Love Me, Hold Me, Always is a desperate love story — not romantic but familial — forged in the margins of a society that erases the poor and invisible. At its centre is Chrissie, released from prison with nowhere to go, trying to rebuild a family out of scraps. Her journey reflects the fate of many ex-convicts: damaged and dehumanised long before release, then abandoned by a threadbare social net.

This film is rooted in lived experience. I know that cornered existence — wild, feral, dangerous — where drugs, violence, and criminality are not choices but survival. That proximity to the edge, where systems fail and people disappear, is what drives me to tell this story.
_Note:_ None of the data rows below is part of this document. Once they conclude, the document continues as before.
Relaxed structures from a DFT study of these cases:
- B in place of one Si atom in the top plane of the Ni/Si-terminated NiSi(111) surface; axes b < a < c
- B in place of one Si atom 0.3 Å below the Ni/Si-terminated NiSi(111) surface; axes b < a < c
- B in place of one Si atom 2.5 Å below the Ni/Si-terminated NiSi(111) surface; axes b < a < c
- B in place of one Si atom 4.9 Å below the Ni/Si-terminated NiSi(111) surface; axes b < a < c

They can include metastable forms, forms that only their symmetry keeps from distorting, and reference structures, such as a clean host or a free molecule. Many lattices were held, and may come from another functional. Learned potentials proposed many of the starting structures, and made any amorphous part.

A slab (1 B, 36 Ni and 39 Si atoms), relaxed in rev-vdW-DF2 with the first 26 atoms held:
76
Lattice="10.154 0 0 -0.47 7.5943 0 0 0 24.3" pbc="T T F"
Si 8.977 0.833 5.5
Si 3.665 4.63 5.5
Ni 1.128 0.699 5.714
Ni 5.97 4.496 5.714
Si 5.958 2.223 5.849
Si 0.646 6.02 5.849
Si 3.379 1.497 5.925
Si 8.221 5.294 5.925
Ni 8.209 3.022 6.06
Ni 2.897 6.819 6.06
Si 0.36 2.887 6.274
Si 5.202 6.684 6.274
Ni 7.278 0.711 7.01
Ni 1.966 4.508 7.01
Ni 4.285 3.147 7.279
Ni 9.127 6.944 7.279
Si 1.049 0.97 8.015
Si 5.891 4.768 8.015
Ni 3.354 0.836 8.229
Ni 8.196 4.633 8.229
Si 5.605 1.635 8.44
Si 8.184 2.361 8.365
Si 0.293 5.432 8.44
Si 2.872 6.158 8.365
Ni 0.281 3.159 8.575
Ni 5.123 6.956 8.575
Si 2.584 3.022 8.781
Si 7.429 6.82 8.774
Ni 9.506 0.855 9.552
Ni 4.188 4.647 9.552
Ni 6.494 3.292 9.803
Ni 1.19 7.089 9.801
Si 3.247 1.137 10.523
Si 8.089 4.932 10.518
Ni 5.568 1.006 10.761
Ni 0.252 4.799 10.751
Si 7.82 1.782 10.95
Si 0.222 2.532 10.887
Si 5.069 6.326 10.874
Si 2.498 5.566 10.963
Ni 2.479 3.3 11.113
Ni 7.321 7.1 11.093
Si 4.793 3.175 11.32
Si 9.637 6.969 11.302
Ni 1.536 1.029 12.035
Ni 6.382 4.809 12.027
Ni 8.698 3.469 12.278
Ni 3.383 7.258 12.265
Si 5.435 1.293 13.091
Si 0.139 5.073 13.089
Ni 7.736 1.137 13.232
Ni 2.453 4.942 13.281
Si 2.408 2.66 13.448
Si 4.697 5.727 13.427
Si 7.241 6.465 13.42
Si 9.984 1.96 13.496
Ni 4.663 3.454 13.618
Ni 9.491 7.274 13.572
Si 1.649 7.119 13.74
Si 6.999 3.32 13.784
Ni 3.752 1.139 14.634
Ni 8.586 4.989 14.599
Ni 0.732 3.617 14.888
Ni 5.5 7.4 14.854
Si 7.528 1.367 15.635
B 3.549 6.953 15.567
Ni 9.946 1.352 15.726
Si 2.231 5.201 15.722
Ni 4.558 5.235 15.675
Si 9.461 6.703 15.91
Ni 1.522 7.408 15.939
Si 2.069 2.102 16.012
Si 4.472 2.972 15.978
Ni 6.672 3.635 15.967
Si 6.867 5.927 15.982
Si 8.944 3.34 16.255

A slab (1 B, 36 Ni and 39 Si atoms), relaxed in rev-vdW-DF2 with the first 26 atoms held:
76
Lattice="10.154 0 0 -0.47 7.5943 0 0 0 24.3" pbc="T T F"
Si 8.977 0.833 5.5
Si 3.665 4.63 5.5
Ni 1.128 0.699 5.714
Ni 5.97 4.496 5.714
Si 5.958 2.223 5.849
Si 0.646 6.02 5.849
Si 3.379 1.497 5.925
Si 8.221 5.294 5.925
Ni 8.209 3.022 6.06
Ni 2.897 6.819 6.06
Si 0.36 2.887 6.274
Si 5.202 6.684 6.274
Ni 7.278 0.711 7.01
Ni 1.966 4.508 7.01
Ni 4.285 3.147 7.279
Ni 9.127 6.944 7.279
Si 1.049 0.97 8.015
Si 5.891 4.768 8.015
Ni 3.354 0.836 8.229
Ni 8.196 4.633 8.229
Si 5.605 1.635 8.44
Si 8.184 2.361 8.365
Si 0.293 5.432 8.44
Si 2.872 6.158 8.365
Ni 0.281 3.159 8.575
Ni 5.123 6.956 8.575
Si 2.585 3.02 8.775
Si 7.428 6.823 8.781
Ni 4.192 4.654 9.548
Ni 9.504 0.853 9.564
Ni 6.505 3.295 9.804
Ni 1.178 7.084 9.804
Si 3.239 1.136 10.518
Si 8.091 4.939 10.524
Ni 5.564 1.008 10.738
Ni 0.254 4.799 10.763
Si 0.225 2.53 10.88
Si 5.063 6.335 10.874
Si 7.811 1.775 10.985
Si 2.507 5.58 10.957
Ni 2.476 3.298 11.094
Ni 7.317 7.105 11.106
Si 4.789 3.17 11.292
Si 9.63 6.962 11.337
Ni 1.532 1.005 12.036
Ni 6.368 4.818 12.026
Ni 8.693 3.473 12.282
Ni 3.401 7.277 12.276
Si 5.474 1.314 13.062
Si 0.135 5.046 13.104
Ni 2.438 4.918 13.228
Ni 7.778 1.171 13.32
Si 10.007 1.932 13.431
Si 2.379 2.668 13.433
Si 7.204 6.488 13.417
Si 4.664 5.73 13.459
Ni 4.655 3.473 13.564
Ni 9.524 7.226 13.638
Si 6.984 3.374 13.792
Si 1.707 7.095 13.779
Ni 3.726 1.215 14.533
Ni 8.577 5.051 14.619
Ni 5.436 7.402 14.827
Ni 0.658 3.522 14.911
Ni 9.653 1.218 15.592
B 8.864 6.874 15.596
Si 7.283 1.428 15.685
Si 2.176 5.026 15.668
Ni 4.501 5.184 15.716
Ni 0.841 7.076 15.839
Si 1.851 1.756 15.934
Si 4.476 2.934 15.907
Ni 6.642 3.717 15.975
Si 6.87 6.015 15.993
Si 3.283 7.133 16.128
Si 8.865 3.288 16.169

A slab (1 B, 36 Ni and 39 Si atoms), relaxed in rev-vdW-DF2 with the first 26 atoms held:
76
Lattice="10.154 0 0 -0.47 7.5943 0 0 0 24.3" pbc="T T F"
Si 8.977 0.833 5.5
Si 3.665 4.63 5.5
Ni 1.128 0.699 5.714
Ni 5.97 4.496 5.714
Si 5.958 2.223 5.849
Si 0.646 6.02 5.849
Si 3.379 1.497 5.925
Si 8.221 5.294 5.925
Ni 8.209 3.022 6.06
Ni 2.897 6.819 6.06
Si 0.36 2.887 6.274
Si 5.202 6.684 6.274
Ni 7.278 0.711 7.01
Ni 1.966 4.508 7.01
Ni 4.285 3.147 7.279
Ni 9.127 6.944 7.279
Si 1.049 0.97 8.015
Si 5.891 4.768 8.015
Ni 3.354 0.836 8.229
Ni 8.196 4.633 8.229
Si 5.605 1.635 8.44
Si 8.184 2.361 8.365
Si 0.293 5.432 8.44
Si 2.872 6.158 8.365
Ni 0.281 3.159 8.575
Ni 5.123 6.956 8.575
Si 2.584 3.017 8.769
Si 7.425 6.818 8.768
Ni 4.187 4.654 9.548
Ni 9.502 0.852 9.553
Ni 6.496 3.3 9.799
Ni 1.173 7.094 9.801
Si 3.23 1.128 10.542
Si 8.083 4.944 10.521
Ni 5.552 0.998 10.745
Ni 0.238 4.791 10.744
Si 7.814 1.779 10.937
Si 0.245 2.5 10.906
Si 2.482 5.576 10.932
Si 5.029 6.332 10.897
Ni 2.459 3.303 11.076
Ni 7.3 7.101 11.08
Si 4.782 3.175 11.3
Si 9.633 6.993 11.333
Ni 6.367 4.823 12.031
Ni 1.583 0.982 12.137
Ni 8.692 3.463 12.262
Ni 3.29 7.231 12.314
Si 5.402 1.276 13.053
Si 0.146 5.136 13.063
Ni 7.727 1.146 13.217
Ni 2.414 5.01 13.222
Si 2.346 2.762 13.397
Si 7.257 6.492 13.398
Si 9.972 1.941 13.465
Si 4.664 5.75 13.454
Ni 4.639 3.471 13.584
B 1.681 7.066 13.643
Ni 9.62 7.267 13.626
Si 6.968 3.313 13.755
Ni 3.58 1.139 14.387
Ni 8.543 4.977 14.505
Ni 0.644 3.628 14.836
Ni 5.518 7.4 14.832
Si 7.463 1.392 15.618
Si 2.125 5.21 15.575
Ni 1.263 7.397 15.606
Ni 9.834 1.39 15.693
Ni 4.512 5.164 15.676
Si 1.979 2.07 15.946
Si 4.336 2.911 15.898
Ni 6.569 3.587 15.93
Si 9.21 6.748 15.914
Si 6.826 5.864 15.977
Si 3.505 7.176 16.07
Si 8.855 3.385 16.214

A slab (1 B, 36 Ni and 39 Si atoms), relaxed in rev-vdW-DF2 with the first 26 atoms held:
76
Lattice="10.154 0 0 -0.47 7.5943 0 0 0 24.3" pbc="T T F"
Si 8.977 0.833 5.5
Si 3.665 4.63 5.5
Ni 1.128 0.699 5.714
Ni 5.97 4.496 5.714
Si 5.958 2.223 5.849
Si 0.646 6.02 5.849
Si 3.379 1.497 5.925
Si 8.221 5.294 5.925
Ni 8.209 3.022 6.06
Ni 2.897 6.819 6.06
Si 0.36 2.887 6.274
Si 5.202 6.684 6.274
Ni 7.278 0.711 7.01
Ni 1.966 4.508 7.01
Ni 4.285 3.147 7.279
Ni 9.127 6.944 7.279
Si 1.049 0.97 8.015
Si 5.891 4.768 8.015
Ni 3.354 0.836 8.229
Ni 8.196 4.633 8.229
Si 5.605 1.635 8.44
Si 8.184 2.361 8.365
Si 0.293 5.432 8.44
Si 2.872 6.158 8.365
Ni 0.281 3.159 8.575
Ni 5.123 6.956 8.575
Si 2.584 3.021 8.762
Si 7.442 6.847 8.808
Ni 9.549 0.82 9.631
Ni 4.193 4.662 9.552
Ni 6.495 3.298 9.799
Ni 1.1 7.077 9.84
Si 3.197 1.131 10.508
Si 8.097 4.985 10.51
Ni 5.55 1.012 10.743
Ni 0.225 4.854 10.728
Si 7.808 1.768 10.934
Si 0.173 2.592 10.864
Si 2.483 5.58 10.927
Si 5.086 6.356 10.874
Ni 2.441 3.305 11.072
B 9.675 6.944 11.187
Ni 7.476 7.102 11.16
Si 4.761 3.17 11.286
Ni 1.397 0.977 11.924
Ni 6.343 4.82 11.998
Ni 8.626 3.489 12.236
Ni 3.319 7.258 12.246
Si 0.059 5.118 12.994
Si 5.366 1.281 13.061
Ni 7.667 1.149 13.211
Ni 2.354 4.928 13.209
Ni 9.356 7.25 13.273
Si 9.908 1.939 13.392
Si 2.301 2.638 13.351
Si 4.601 5.734 13.429
Si 7.13 6.469 13.412
Ni 4.574 3.458 13.554
Si 6.903 3.311 13.742
Si 1.538 7.132 13.695
Ni 3.634 1.166 14.515
Ni 8.498 4.967 14.472
Ni 0.623 3.607 14.789
Ni 5.466 7.395 14.838
Si 7.434 1.382 15.607
Ni 9.815 1.359 15.61
Ni 4.494 5.149 15.649
Si 2.102 5.195 15.584
Si 9.269 6.724 15.754
Si 4.38 2.919 15.903
Ni 6.587 3.605 15.937
Ni 1.296 7.418 15.907
Si 1.941 2.104 15.952
Si 6.813 5.884 15.971
Si 8.861 3.364 16.153
Si 3.552 7.145 16.191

Formally, the film balances raw realism with fleeting moments of poetry. It is unflinching but empathetic, transforming grime and institutional decay through Chrissie’s gaze into something strangely tender. Her longing casts a fragile glow over her brutal world, raising the question: is her dream of redemption survival — or delusion?

Thematically, the film interrogates systems that fracture families and punish care when it exists outside sanctioned structures. It confronts incarceration, housing precarity, and generational poverty, while exposing Britain’s wider contradiction: lives lived in the shadows of billboards screaming “Dream Big” and “You Can Be Anything.” Chrissie embodies this tension. Raised on slogans of aspiration yet crushed by neglect, she clings to the belief that love alone can save her — even as the world proves otherwise.

This is not “poverty porn” nor a sensationalised portrait of working-class life. Its lineage is closer to Nil by Mouth: unsentimental, brutal, but truthful. Love Me, Hold Me, Always is more than a narrative; it is a raw case study of what happens when love collides with systemic neglect.